Top of PASSAGE TO READ

Print First Repeat Character in a string and it's positions using java

Question

Could please optimize the code below..

Requirement : Print the First repeat character in a string and their positions. Example : Case 1: String value is "XYABXB" Out put should be : First Repeat Character is : X at position : 1 and repeat character is at position : 5 Case 2: String Value is "AABCDEB" Out put should be : First Repeat Character is : A at position : 1 and repeat character is at position : 2 Case 3: String Value is "ABCDFG" Out Put should be : 'No Repeat character found'

public void printFirstOccuranceOfRepeatCharactor(String inputString){
    char [] words = inputString.toCharArray();
    boolean repeatCharFound = false;
    for (int i = 0; i < words.length; i++) {
        if(!repeatCharFound){
            char charPos = words[i];
            for (int j = i+1; j < words.length; j++) {
                if(charPos == words[j]){
                    System.out.println("First Repeating Char is : "+words[j] + " and First Occurrance is at :" + (i+1) +" And repeat char At position :" + (j+1));
                    repeatCharFound = true;
                    break;
                }
            }
        }
    }
    if(!repeatCharFound){
        System.out.println("No repeat charector found");
    }
}

Answer 1

Just use Map<Character, Integer> with char and position in array and then keep on adding. Call Map's get method and if it returns position then that's what you would return.

Map<Character, Integer> map = new HashMap<Character, Integer>();
Integer number;
for (int i =0; i<words.length; i++) {
    number = map.get(words[i]);
    if (number != null) {
        return number;//that's the position
    } else {
        map.put(words[i], i)

Bottom of PASSAGE TO READ

[TASKS AND EXERCISES]
**1)** Using the thread on the first repeat character in a string, answer the following:
(a) In Case 2, at which position is the repeat character?
(b) What is the name of the boolean variable declared in the code under "Question"?
(c) Which method of Map does Answer 1 say to call?
**2)** List every string value that the thread on the first repeat character in a string gives in its numbered cases, in order of appearance.

Top of DATASET

Computed properties of Pd5PtAg4 (P2/m)

Pd5PtAg4 was derived from Pd3Ag2 (R-3m) by replacing 16.7% of the Pd by Pt in an ordered pattern.

How was it computed?
Structure relaxed by r2SCAN in a DFT program. Relaxed separately: the hybrid HSE06, PBEsol and the machine-learned potential PET-MAD-S 1.6.

Computing times, on virtual CPUs of a shared Intel Xeon server
Method | k-points | One run
r2SCAN | 11×6×3 | 2.4 min on 2 CPUs
PBEsol | 11×6×3 | 3.4 min on 1 CPU
r2SCAN+rVV10 | 11×6×3 | 2.5 min on 1 CPU
HSE06 | 10×6×3 | 2.3 min on 8 CPUs
PET-MAD-S 1.6 | n/a | 1 s on 1 CPU
One run is the wall time to compute the 10-atom cell from scratch, at fixed geometry with those k-points, plus any analysis of its bands, orbitals and charges, which differs between methods.

HSE06 tends to make a metal's bands too wide and its moments too large, so a GGA is often nearer to measurement. The density of states is a broadened average over interpolated bands, and can be 20% or more from the value at the Fermi level itself.

What does the calculation predict?
Property | r2SCAN | HSE06 | PBEsol | PET-MAD-S 1.6
Formation energy (eV/atom) | −0.029 | −0.045 | −0.018 | −0.032
Volume per atom (Å³) | 15.76 | 15.87 | 15.32 | 15.85
Bulk modulus (GPa) | n/a | n/a | 173 | 133
Density of states within 0.4 eV of E_F (states/eV per atom) | 0.93 | 0.65 | 0.98 | n/a
Shear modulus (GPa) | n/a | n/a | 54 | 42
Debye temperature from elasticity (K) | n/a | n/a | 279 | 248

It has no band gap in r2SCAN, and the states at the Fermi level are mainly Pd d. It has none in HSE06 either.

What is known of its stability?
At 0 K, r2SCAN finds no imaginary vibration at the zone centre. Its r2SCAN energy of mixing from Pd3Ag2 and Pt3Ag2 in the R-3m structure is −8 meV/atom.

Where are the atoms?
data_Pd5PtAg4
_symmetry_space_group_name_H-M 'P2/m'
_symmetry_Int_Tables_number 10
_cell_length_a 4.853
_cell_length_b 2.805
_cell_length_c 11.679
_cell_angle_alpha 90
_cell_angle_beta 97.61
_cell_angle_gamma 90
loop_
_atom_site_label
_atom_site_fract_x
_atom_site_fract_y
_atom_site_fract_z
Pt1 0 0 0
Pd1 0.5 0.5 0
Pd2 0.1023 0.5 0.8049
Pd3 0.3975 0 0.1957
Ag1 0.2017 0 0.605
Ag2 0.2983 0.5 0.3955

Bottom of DATASET

[TASK-BY-TASK OUTPUTS]
**1)**
(a) Position 2
(b) repeatCharFound
(c) The get method

**2)**
- "XYABXB"
- "AABCDEB"
- "ABCDFG"